### Action item
Transcribe exactly the lines that begin the material and continue through the line containing "Al 8.859 1.516 2.747". Leave out whatever follows.

════════

Relaxed structures: Zr2Al3

In Zr2Al3, one Al atom in 18 (10-fold site) was replaced by Ni, In or Sn. All runs used one cell of 30 atoms, in which the atoms and the lattice relaxed.

Zr2Al3 (Fdd2), relaxed in HSE06:
{"group": "Fdd2", "cell": {"a": 9.591, "b": 13.898, "c": 5.561}, "sites": [["Al", "8a", 0, 0, 0.137], ["Al", "16b", 0.0688, 0.1151, 0.5086], ["Zr", "16b", 0.0678, 0.1974, 0.0009]]}

Ni substituting for Al (10-fold site) in Zr2Al3 (Fdd2), 1 in 18, relaxed in r2SCAN:
30
Lattice="4.8209 -6.9813 0 4.7447 6.9287 0 4.7828 -0.0263 8.3195" pbc="T T T"
Zr 4.136 -4.239 0.008
Zr 5.429 4.186 0.008
Al 7.193 -3.517 0.646
Al 3.06 -1.88 1.347
Al 6.506 1.827 1.347
Zr 7.874 -0.773 1.411
Zr 1.692 0.721 1.411
Al 4.783 -0.026 1.994
Zr 5.478 -2.756 2.808
Al 8.895 1.545 2.777
Zr 4.088 2.703 2.808
Al 5.415 5.331 2.777
Al 7.155 3.438 3.391
Al 6.479 -5.231 4.123
Al 7.908 -1.803 4.123
Zr 3.09 -0.753 4.173
Zr 6.476 0.7 4.173
Ni 9.566 -0.053 4.48
Al 8.912 -5.384 5.527
Al 5.475 -1.65 5.527
Zr 10.234 -2.763 5.556
Zr 8.897 2.658 5.556
Al 7.193 -3.517 6.102
Zr 7.932 -0.712 6.858
Zr 11.199 0.607 6.858
Al 6.496 1.858 6.91
Al 7.815 5.018 6.91
Al 4.783 -0.026 7.523
Al 10.246 -1.69 8.315
Al 8.885 1.585 8.315

Ni substituting for Al (10-fold site) in Zr2Al3 (Fdd2), 1 in 18, relaxed in PBEsol:
30
Lattice="4.8056 -6.9226 0 4.7164 6.8613 0 4.761 -0.0307 8.2789" pbc="T T T"
Zr 4.141 -4.21 0.008
Zr 5.381 4.148 0.008
Al 7.164 -3.492 0.691
Al 3.037 -1.881 1.324
Al 6.485 1.819 1.324
Zr 7.827 -0.773 1.4
Zr 1.695 0.711 1.4
Al 4.761 -0.031 2.02
Al 8.859 1.516 2.747
Al 5.379 5.284 2.747
Zr 5.429 -2.733 2.789
Zr 4.093 2.671 2.789
Al 7.119 3.4 3.413
Al 6.473 -5.166 4.088
Al 7.855 -1.818 4.088
Zr 3.06 -0.75 4.154
Zr 6.462 0.688 4.154
Ni 9.522 -0.061 4.477
Al 8.887 -5.346 5.491
Zr 10.172 -2.728 5.523
Al 5.44 -1.638 5.491
Zr 8.872 2.605 5.523
Al 7.164 -3.492 6.124
Zr 7.894 -0.705 6.803
Zr 11.15 0.582 6.803
Al 6.475 1.861 6.868
Al 7.764 4.939 6.868
Al 4.761 -0.031 7.508
Al 10.194 -1.674 8.27
Al 8.85 1.551 8.27

Ni substituting for Al (10-fold site) in Zr2Al3 (Fdd2), 1 in 18, relaxed in HSE06:
30
Lattice="4.8258 -6.9615 0 4.7404 6.9027 0 4.7831 -0.0294 8.3148" pbc="T T T"
Al 7.196 -3.51 0.662
Al 3.056 -1.89 1.347
Al 6.51 1.831 1.347
Zr 7.873 -0.777 1.411
Zr 1.693 0.718 1.411
Al 4.783 -0.029 2.003
Zr 5.474 -2.745 2.801
Al 8.894 1.533 2.773
Zr 4.092 2.686 2.801
Al 5.413 5.311 2.773
Al 7.153 3.422 3.422
Al 6.479 -5.22 4.123
Al 7.913 -1.801 4.123
Zr 3.092 -0.752 4.16
Zr 6.474 0.693 4.16
Ni 9.566 -0.059 4.448
Al 8.913 -5.381 5.522
Al 5.479 -1.639 5.522
Zr 10.227 -2.763 5.554
Zr 8.905 2.646 5.554
Al 7.196 -3.51 6.118
Zr 7.928 -0.717 6.852
Zr 11.205 0.599 6.852
Al 6.497 1.851 6.899
Al 7.81 4.993 6.899
Al 4.783 -0.029 7.541
Zr 8.932 -4.26 8.314
Al 10.249 -1.685 8.308
Al 8.884 1.568 8.308
Zr 10.201 4.143 8.314

In substituting for Al (10-fold site) in Zr2Al3 (Fdd2), 1 in 18, relaxed in r2SCAN:
30
Lattice="4.8163 -7.0119 0 4.8039 7.0034 0 4.8101 -0.0043 8.3682" pbc="T T T"
Al 7.218 -3.51 0.601
Al 3.066 -1.903 1.358
Zr 7.883 -0.733 1.409
Zr 1.737 0.724 1.409
Al 6.555 1.895 1.358
Al 4.81 -0.004 1.976
Al 8.943 1.684 2.705
Al 5.481 5.311 2.705
Zr 5.455 -2.747 2.779
Zr 4.165 2.738 2.779
Al 7.212 3.497 3.433
Al 6.59 -5.05 4.134
Al 7.846 -1.97 4.134
Zr 3.09 -0.732 4.172
Zr 6.53 0.723 4.172
In 9.62 -0.009 4.762
Al 8.955 -5.403 5.541
Al 5.481 -1.617 5.541
Zr 10.287 -2.827 5.593
Zr 8.954 2.81 5.593
Al 7.218 -3.51 6.232
Al 6.559 1.851 6.93
Al 7.866 5.144 6.93
Zr 7.849 -0.767 7.013
Zr 11.391 0.75 7.013
Al 4.81 -0.004 7.6
Al 10.292 -1.63 8.319
Al 8.948 1.613 8.319
Zr 8.979 -4.247 8.357
Zr 10.262 4.23 8.357

In substituting for Al (10-fold site) in Zr2Al3 (Fdd2), 1 in 18, relaxed in PBEsol:
30
Lattice="4.7916 -6.95 0 4.7845 6.9452 0 4.7881 -0.0024 8.3275" pbc="T T T"
Al 7.184 -3.477 0.635
Al 3.041 -1.898 1.339
Al 6.535 1.893 1.339
Zr 7.827 -0.728 1.399
Zr 1.749 0.723 1.399
Al 4.788 -0.002 2.003
Al 8.914 1.655 2.68
Al 5.447 5.285 2.68
Zr 5.413 -2.722 2.763
Zr 4.163 2.717 2.763
Al 7.18 3.47 3.446
Al 6.567 -4.997 4.1
Al 7.801 -1.958 4.1
Zr 3.055 -0.727 4.146
Zr 6.521 0.722 4.146
In 9.576 -0.005 4.77
Al 8.924 -5.373 5.503
Al 5.444 -1.581 5.503
Zr 10.221 -2.799 5.56
Zr 8.932 2.789 5.56
Al 7.184 -3.477 6.224
Al 6.539 1.852 6.886
Al 7.822 5.088 6.886
Zr 7.795 -0.758 6.974
Zr 11.357 0.748 6.974
Al 4.788 -0.002 7.604
Zr 8.95 -4.205 8.31
Al 10.233 -1.597 8.268
Al 8.919 1.587 8.268
Zr 10.202 4.195 8.31

In substituting for Al (10-fold site) in Zr2Al3 (Fdd2), 1 in 18, relaxed in HSE06:
30
Lattice="4.8155 -6.9897 0 4.8027 6.9809 0 4.8091 -0.0044 8.3612" pbc="T T T"
Al 7.217 -3.499 0.622
Al 3.064 -1.904 1.352
Zr 7.874 -0.732 1.406
Zr 1.744 0.724 1.406
Al 6.554 1.895 1.352
Al 4.809 -0.004 1.995
Al 8.94 1.675 2.696
Al 5.481 5.298 2.696
Zr 5.445 -2.737 2.772
Zr 4.173 2.728 2.772
Al 7.21 3.486 3.451
Al 6.591 -5.025 4.126
Al 7.843 -1.974 4.126
Zr 3.081 -0.73 4.163
Zr 6.537 0.722 4.163
In 9.618 -0.009 4.764
Al 8.955 -5.397 5.534
Al 5.478 -1.602 5.534
Zr 10.276 -2.819 5.584
Zr 8.961 2.802 5.584
Al 7.217 -3.499 6.245
Al 6.558 1.853 6.921
Al 7.863 5.12 6.921
Zr 7.839 -0.764 7
Zr 11.397 0.747 7
Al 4.809 -0.004 7.618
Zr 8.985 -4.234 8.344
Al 10.288 -1.616 8.308
Al 8.948 1.598 8.308
Zr 10.251 4.216 8.344

Sn substituting for Al (10-fold site) in Zr2Al3 (Fdd2), 1 in 18, relaxed in r2SCAN:
30
Lattice="4.8084 -6.9932 0 4.8082 6.993 0 4.8083 -0.0001 8.3784" pbc="T T T"
Al 7.212 -3.497 0.615
Al 3.063 -1.897 1.358
Zr 7.871 -0.726 1.401
Zr 1.746 0.725 1.401
Al 6.553 1.897 1.358
Al 4.808 0 1.999
Al 8.945 1.686 2.696
Al 5.479 5.307 2.696
Zr 5.441 -2.741 2.781
Zr 4.175 2.741 2.781
Al 7.212 3.496 3.441
Al 6.598 -5.014 4.126
Al 7.827 -1.98 4.126
Zr 3.064 -0.729 4.179
Zr 6.553 0.729 4.179
Sn 9.617 0 4.801
Al 8.955 -5.389 5.544
Al 5.47 -1.605 5.544
Zr 10.274 -2.8 5.592
Zr 8.959 2.799 5.592
Al 7.212 -3.497 6.247
Al 6.558 1.863 6.94
Al 7.867 5.13 6.94
Zr 7.836 -0.761 7.022
Zr 11.397 0.76 7.022
Al 4.808 0 7.612
Al 10.282 -1.612 8.335
Al 8.952 1.611 8.335
Zr 8.973 -4.232 8.365
Zr 10.26 4.232 8.365

Sn substituting for Al (10-fold site) in Zr2Al3 (Fdd2), 1 in 18, relaxed in PBEsol:
30
Lattice="4.7818 -6.9299 0 4.789 6.9349 0 4.7854 0.0025 8.3415" pbc="T T T"
Al 7.176 -3.462 0.651
Al 3.038 -1.892 1.34
Al 6.533 1.897 1.34
Zr 7.811 -0.718 1.388
Zr 1.759 0.723 1.388
Al 4.785 0.002 2.028
Al 8.917 1.651 2.674
Al 5.443 5.289 2.674
Zr 5.397 -2.717 2.766
Zr 4.174 2.722 2.766
Al 7.18 3.47 3.453
Al 6.572 -4.961 4.092
Al 7.781 -1.964 4.092
Zr 3.027 -0.724 4.155
Zr 6.544 0.729 4.155
Sn 9.571 0.005 4.826
Al 8.922 -5.357 5.506
Al 5.431 -1.568 5.506
Zr 10.206 -2.769 5.561
Zr 8.936 2.779 5.561
Al 7.176 -3.462 6.241
Al 6.537 1.867 6.899
Al 7.823 5.073 6.899
Zr 7.778 -0.751 6.99
Zr 11.363 0.761 6.99
Al 4.785 0.002 7.617
Zr 8.942 -4.189 8.322
Al 10.22 -1.578 8.287
Al 8.921 1.587 8.287
Zr 10.199 4.199 8.322

Sn substituting for Al (10-fold site) in Zr2Al3 (Fdd2), 1 in 18, relaxed in HSE06:
30
Lattice="4.8056 -6.9679 0 4.8069 6.9688 0 4.8062 0.0005 8.3718" pbc="T T T"
Al 7.209 -3.483 0.638
Al 3.061 -1.897 1.352
Zr 7.857 -0.723 1.395
Zr 1.755 0.724 1.395
Al 6.552 1.898 1.352
Al 4.806 0 2.022
Al 8.943 1.673 2.688
Al 5.477 5.297 2.688
Zr 5.429 -2.731 2.775
Zr 4.184 2.731 2.775
Al 7.21 3.485 3.459
Al 6.597 -4.988 4.116
Al 7.821 -1.979 4.116
Zr 3.05 -0.728 4.172
Zr 6.563 0.729 4.172
Sn 9.612 0.001 4.81
Al 8.953 -5.38 5.535
Al 5.465 -1.587 5.535
Zr 10.259 -2.787 5.582
Zr 8.966 2.789 5.582
Al 7.209 -3.483 6.26
Al 6.557 1.867 6.93
Al 7.863 5.102 6.93
Zr 7.823 -0.756 7.01
Zr 11.402 0.758 7.01
Al 4.806 0 7.63
Al 10.274 -1.595 8.324
Al 8.951 1.596 8.324
Zr 8.978 -4.217 8.353
Zr 10.247 4.218 8.353

Relaxed structures: Pnma LaLuO3(100) on Pnma LaInO3(100)

1 cell of LaLuO3(100) on 1 of LaInO3(100), with [001] along [001]; the film is strained by −0.8% and −0.9% in the plane and +0.8% along its normal. The learned potential PET-MAD placed the film on the substrate, for up to three pairs of terminations. DFT then relaxed up to 6 Å on each side of the interface, with the rest of the substrate held and the rest of the film rigid, and the same atoms of each slab alone.

The interface (14 In, 28 La, 14 Lu and 84 O atoms), relaxed in r2SCAN+rVV10:
140
Lattice="5.7234 0 0 0 8.2268 0 0 0 53.76" pbc="T T F"
O 3.78 0.142 6.604
O 3.778 3.973 6.602
O 0.653 2.057 7.196
La 3.011 6.172 7.262
In 5.638 0.11 7.545
In 5.637 4.004 7.544
O 5.314 6.168 7.637
La 2.931 2.059 7.668
O 1.694 4.598 8.61
O 1.693 7.744 8.611
O 4.659 0.428 9.397
O 4.656 3.676 9.393
O 2.215 2.056 10.129
La 0.122 6.171 10.09
In 2.838 0.021 10.429
In 2.838 4.093 10.429
O 3.464 6.17 10.599
La 5.637 2.055 10.805
O 1.121 4.61 11.63
O 1.121 7.731 11.63
O 3.982 0.496 12.242
O 3.982 3.617 12.242
La 2.772 6.17 13.103
O 0.654 2.057 13.15
In 0 0 13.421
In 0 4.113 13.421
La 2.951 2.057 13.739
O 5.069 6.17 13.691
O 1.741 4.61 14.6
O 1.741 7.731 14.6
O 4.603 0.496 15.212
O 4.603 3.617 15.212
O 2.208 2.057 16.121
La 0.089 6.17 16.073
In 2.862 0 16.391
In 2.862 4.113 16.391
La 5.634 2.057 16.709
O 3.516 6.17 16.662
O 1.121 4.61 17.57
O 1.121 7.731 17.57
O 3.982 0.496 18.182
O 3.982 3.617 18.182
La 2.772 6.17 19.043
O 0.654 2.057 19.091
In 0 0 19.361
In 0 4.113 19.361
O 5.069 6.17 19.632
La 2.951 2.057 19.679
O 1.741 4.61 20.54
O 1.741 7.731 20.54
O 4.604 0.491 21.15
O 4.604 3.622 21.15
La 0.087 6.17 22.014
O 2.222 2.057 22.071
In 2.864 4.115 22.326
In 2.864 8.225 22.326
La 5.639 2.057 22.648
O 3.504 6.17 22.586
O 1.121 4.597 23.503
O 1.121 7.742 23.503
O 3.986 0.488 24.118
O 3.986 3.625 24.118
O 0.649 2.056 25.031
La 2.761 6.17 24.97
In 0.003 4.116 25.303
In 0.003 8.224 25.303
La 2.947 2.056 25.588
O 5.062 6.17 25.55
O 1.736 4.611 26.48
O 1.737 7.729 26.48
O 4.605 0.481 27.095
O 4.605 3.631 27.095
La 0.078 6.17 27.945
O 2.206 2.056 27.993
Lu 2.857 4.115 28.285
Lu 2.857 8.224 28.286
La 5.651 2.056 28.574
O 3.518 6.17 28.557
O 1.11 4.616 29.462
O 1.109 7.724 29.462
O 3.972 0.499 30.089
O 3.972 3.613 30.089
O 0.663 2.056 30.976
La 2.772 6.169 30.965
Lu 5.718 0.001 31.271
Lu 5.718 4.111 31.271
La 2.944 2.056 31.586
O 5.049 6.17 31.562
O 1.738 4.617 32.466
O 1.739 7.722 32.466
O 4.596 0.528 33.076
O 4.596 3.584 33.076
O 2.18 2.056 33.986
La 0.088 6.169 33.964
Lu 2.859 4.114 34.274
Lu 2.86 8.225 34.273
La 5.631 2.056 34.583
O 3.539 6.169 34.561
O 1.125 4.643 35.472
O 1.122 7.697 35.471
O 3.984 0.527 36.079
O 3.986 3.585 36.077
O 0.678 2.056 36.987
La 2.77 6.169 36.966
Lu 5.722 -0.001 37.274
Lu 5.722 4.113 37.276
La 2.951 2.056 37.585
O 5.042 6.169 37.563
O 1.733 4.642 38.474
O 1.735 7.698 38.472
O 4.596 0.528 39.079
O 4.596 3.584 39.079
O 2.18 2.056 39.989
La 0.088 6.169 39.967
Lu 2.859 4.114 40.277
Lu 2.86 8.225 40.276
La 5.631 2.056 40.586
O 3.539 6.169 40.564
O 1.125 4.643 41.475
O 1.122 7.697 41.474
O 3.984 0.527 42.082
O 3.986 3.585 42.08
La 2.779 6.17 42.932
O 0.669 2.057 43.042
Lu 5.704 4.118 43.307
Lu 5.704 8.221 43.306
La 2.99 2.055 43.639
O 5.042 6.17 43.613
O 1.806 4.583 44.408
O 1.807 7.757 44.407
O 4.526 0.54 45.078
O 4.528 3.573 45.079
O 2.342 2.056 46.102
La 5.705 6.17 46.108
Lu 2.723 4.208 46.239
Lu 2.721 8.132 46.239
La 0.068 2.058 46.514
O 3.484 6.17 46.615
O 0.79 4.244 47.145
O 0.789 8.094 47.143

The strained slab of Pnma LaLuO3(100) alone (14 La, 14 Lu and 42 O atoms), relaxed in r2SCAN+rVV10:
70
Lattice="5.7234 0 0 0 8.2268 0 0 0 33.6" pbc="T T F"
O 4.91 0.129 6.966
O 4.91 3.98 6.966
O 2.256 2.054 7.475
La 5.643 6.168 7.608
Lu 2.991 0.092 7.863
Lu 2.991 4.016 7.863
O 3.326 6.168 7.947
La 0.015 2.054 7.983
O 1.2 4.624 9.017
O 1.2 7.712 9.017
O 3.922 0.457 9.669
O 3.921 3.652 9.67
O 0.662 2.054 10.474
La 2.723 6.168 10.461
Lu 0.007 0.01 10.779
Lu 0.007 4.099 10.778
O 5.059 6.168 10.987
La 2.927 2.054 11.14
O 1.711 4.62 12.014
O 1.712 7.715 12.014
O 4.596 0.527 12.598
O 4.596 3.582 12.597
O 2.181 2.054 13.507
La 0.089 6.167 13.485
Lu 2.859 4.112 13.795
Lu 2.86 8.223 13.795
La 5.631 2.054 14.104
O 3.54 6.168 14.082
O 1.126 4.642 14.993
O 1.122 7.695 14.992
O 3.984 0.525 15.6
O 3.986 3.583 15.599
O 0.678 2.054 16.509
La 2.77 6.167 16.487
Lu 5.722 4.111 16.797
Lu 5.722 8.224 16.795
La 2.951 2.054 17.107
O 5.043 6.168 17.085
O 1.733 4.641 17.995
O 1.736 7.696 17.993
O 4.596 0.527 18.601
O 4.596 3.582 18.6
O 2.181 2.054 19.51
La 0.089 6.167 19.488
Lu 2.859 4.112 19.798
Lu 2.86 8.223 19.798
La 5.631 2.054 20.107
O 3.54 6.168 20.085
O 1.126 4.642 20.996
O 1.122 7.695 20.995
O 3.984 0.525 21.603
O 3.986 3.583 21.602
La 2.779 6.168 22.454
O 0.669 2.055 22.563
Lu 5.705 4.116 22.828
Lu 5.704 8.22 22.827
O 5.043 6.168 23.134
La 2.99 2.053 23.16
O 1.807 4.581 23.93
O 1.808 7.755 23.928
O 4.527 0.538 24.6
O 4.528 3.572 24.6
O 2.343 2.054 25.624
La 5.706 6.168 25.63
Lu 2.724 4.207 25.76
Lu 2.721 8.13 25.761
La 0.069 2.056 26.036
O 3.484 6.168 26.136
O 0.79 4.243 26.666
O 0.79 8.092 26.664
Relaxed structures: AcCuF6

Films of AcCuF6 with (11-20) faces were cut to different thicknesses. Each has the bulk's composition, and bare surfaces. Indices refer to the conventional cell of the ordered crystal (R-3m). The in-plane lattice was held at the bulk's, and all atoms relaxed.

AcCuF6 (R-3m), spin-polarized, relaxed in PBEsol (VASP):
{"group": "R-3m", "cell": {"a": 7.124, "c": 6.838}, "sites": [["Ac", "3b", 0, 0, 0.5], ["Cu", "3a", 0, 0, 0], ["F", "18h", 0.0947, 0.5474, 0.8406]]}

AcCuF6 (R-3m), spin-polarized, relaxed in r2SCAN (VASP):
{"group": "R-3m", "cell": {"a": 7.145, "c": 6.873}, "sites": [["Ac", "3b", 0, 0, 0.5], ["Cu", "3a", 0, 0, 0], ["F", "18h", 0.0954, 0.5477, 0.8377]]}

The (11-20) surface of AcCuF6 (R-3m), 3.6 Å film, spin-polarized, relaxed in HSE06 (VASP):
8
Lattice="4.7287 0.0036 0 -1.392 6.0186 0 0 0 15.5501" pbc="T T F"
F 3.007 2.037 6.502
F 0.33 3.985 6.502
Ac 2.364 0.002 7.775
F 0.345 1.379 7.775
Cu -0.696 3.009 7.775
F 2.991 4.643 7.775
F 3.007 2.037 9.048
F 0.33 3.985 9.048

The (11-20) surface of AcCuF6 (R-3m), 3.6 Å film, spin-polarized, relaxed in PBEsol (VASP):
8
Lattice="4.7026 0.0005 0 -1.3883 5.9813 0 0 0 15.5501" pbc="T T F"
F 2.955 2.021 6.493
F 0.36 3.961 6.493
Ac 2.351 0 7.775
F 0.305 1.323 7.775
Cu -0.694 2.991 7.775
F 3.01 4.658 7.775
F 2.955 2.021 9.057
F 0.36 3.961 9.057

The (11-20) surface of AcCuF6 (R-3m), 3.6 Å film, spin-polarized, relaxed in r2SCAN (VASP):
8
Lattice="4.7189 0.0045 0 -1.388 6.0073 0 0 0 15.5501" pbc="T T F"
F 2.963 2.06 6.5
F 0.367 3.952 6.5
Ac 2.359 0.002 7.775
F 0.297 1.341 7.775
Cu -0.694 3.004 7.775
F 3.034 4.671 7.775
F 2.963 2.06 9.05
F 0.367 3.952 9.05

The (11-20) surface of AcCuF6 (R-3m), 7.1 Å film, spin-polarized, relaxed in HSE06 (VASP):
16
Lattice="4.7287 0.0036 0 -1.392 6.0186 0 0 0 19.1127" pbc="T T F"
F 2.881 2.07 6.475
F 0.455 3.952 6.475
F 0.199 1.325 7.638
Cu -0.696 3.009 7.606
F 3.137 4.697 7.638
Ac 2.364 0.002 7.929
F 2.893 2.31 9.004
F 0.443 3.713 9.004
F 1.139 0.703 10.108
F 2.197 5.319 10.108
Ac 1.668 3.011 11.184
Cu 0 0 11.507
F 3.833 1.688 11.475
F -0.497 4.334 11.475
F 1.151 0.943 12.637
F 2.185 5.079 12.637

The (11-20) surface of AcCuF6 (R-3m), 7.1 Å film, spin-polarized, relaxed in PBEsol (VASP):
16
Lattice="4.7026 0.0005 0 -1.3883 5.9813 0 0 0 19.1127" pbc="T T F"
F 2.83 2.043 6.482
F 0.485 3.939 6.482
F 0.174 1.279 7.641
Cu -0.694 2.991 7.616
F 3.14 4.703 7.641
Ac 2.351 0 7.933
F 2.862 2.289 9.022
F 0.452 3.692 9.022
F 1.146 0.702 10.091
F 2.168 5.28 10.091
Ac 1.657 2.991 11.18
Cu 0 0 11.497
F 3.834 1.712 11.472
F -0.52 4.27 11.472
F 1.179 0.948 12.63
F 2.135 5.034 12.63

The (11-20) surface of AcCuF6 (R-3m), 7.1 Å film, spin-polarized, relaxed in r2SCAN (VASP):
16
Lattice="4.7189 0.0045 0 -1.388 6.0073 0 0 0 19.1127" pbc="T T F"
F 2.849 2.088 6.482
F 0.482 3.924 6.482
F 0.173 1.302 7.644
Cu -0.694 3.004 7.619
F 3.158 4.71 7.644
Ac 2.359 0.002 7.921
F 2.879 2.316 9.019
F 0.451 3.696 9.019
F 1.145 0.693 10.093
F 2.185 5.319 10.093
Ac 1.665 3.006 11.192
Cu 0 0 11.493
F 3.852 1.706 11.469
F -0.521 4.306 11.469
F 1.176 0.92 12.631
F 2.155 5.091 12.631

The (11-20) surface of AcCuF6 (R-3m), 10.7 Å film, spin-polarized, relaxed in HSE06 (VASP):
24
Lattice="4.7287 0.0036 0 -1.392 6.0186 0 0 0 22.6754" pbc="T T F"
F 2.886 2.083 6.47
F 0.451 3.939 6.47
F 0.188 1.315 7.64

════════

### Finished task
Relaxed structures: Zr2Al3

In Zr2Al3, one Al atom in 18 (10-fold site) was replaced by Ni, In or Sn. All runs used one cell of 30 atoms, in which the atoms and the lattice relaxed.

Zr2Al3 (Fdd2), relaxed in HSE06:
{"group": "Fdd2", "cell": {"a": 9.591, "b": 13.898, "c": 5.561}, "sites": [["Al", "8a", 0, 0, 0.137], ["Al", "16b", 0.0688, 0.1151, 0.5086], ["Zr", "16b", 0.0678, 0.1974, 0.0009]]}

Ni substituting for Al (10-fold site) in Zr2Al3 (Fdd2), 1 in 18, relaxed in r2SCAN:
30
Lattice="4.8209 -6.9813 0 4.7447 6.9287 0 4.7828 -0.0263 8.3195" pbc="T T T"
Zr 4.136 -4.239 0.008
Zr 5.429 4.186 0.008
Al 7.193 -3.517 0.646
Al 3.06 -1.88 1.347
Al 6.506 1.827 1.347
Zr 7.874 -0.773 1.411
Zr 1.692 0.721 1.411
Al 4.783 -0.026 1.994
Zr 5.478 -2.756 2.808
Al 8.895 1.545 2.777
Zr 4.088 2.703 2.808
Al 5.415 5.331 2.777
Al 7.155 3.438 3.391
Al 6.479 -5.231 4.123
Al 7.908 -1.803 4.123
Zr 3.09 -0.753 4.173
Zr 6.476 0.7 4.173
Ni 9.566 -0.053 4.48
Al 8.912 -5.384 5.527
Al 5.475 -1.65 5.527
Zr 10.234 -2.763 5.556
Zr 8.897 2.658 5.556
Al 7.193 -3.517 6.102
Zr 7.932 -0.712 6.858
Zr 11.199 0.607 6.858
Al 6.496 1.858 6.91
Al 7.815 5.018 6.91
Al 4.783 -0.026 7.523
Al 10.246 -1.69 8.315
Al 8.885 1.585 8.315

Ni substituting for Al (10-fold site) in Zr2Al3 (Fdd2), 1 in 18, relaxed in PBEsol:
30
Lattice="4.8056 -6.9226 0 4.7164 6.8613 0 4.761 -0.0307 8.2789" pbc="T T T"
Zr 4.141 -4.21 0.008
Zr 5.381 4.148 0.008
Al 7.164 -3.492 0.691
Al 3.037 -1.881 1.324
Al 6.485 1.819 1.324
Zr 7.827 -0.773 1.4
Zr 1.695 0.711 1.4
Al 4.761 -0.031 2.02
Al 8.859 1.516 2.747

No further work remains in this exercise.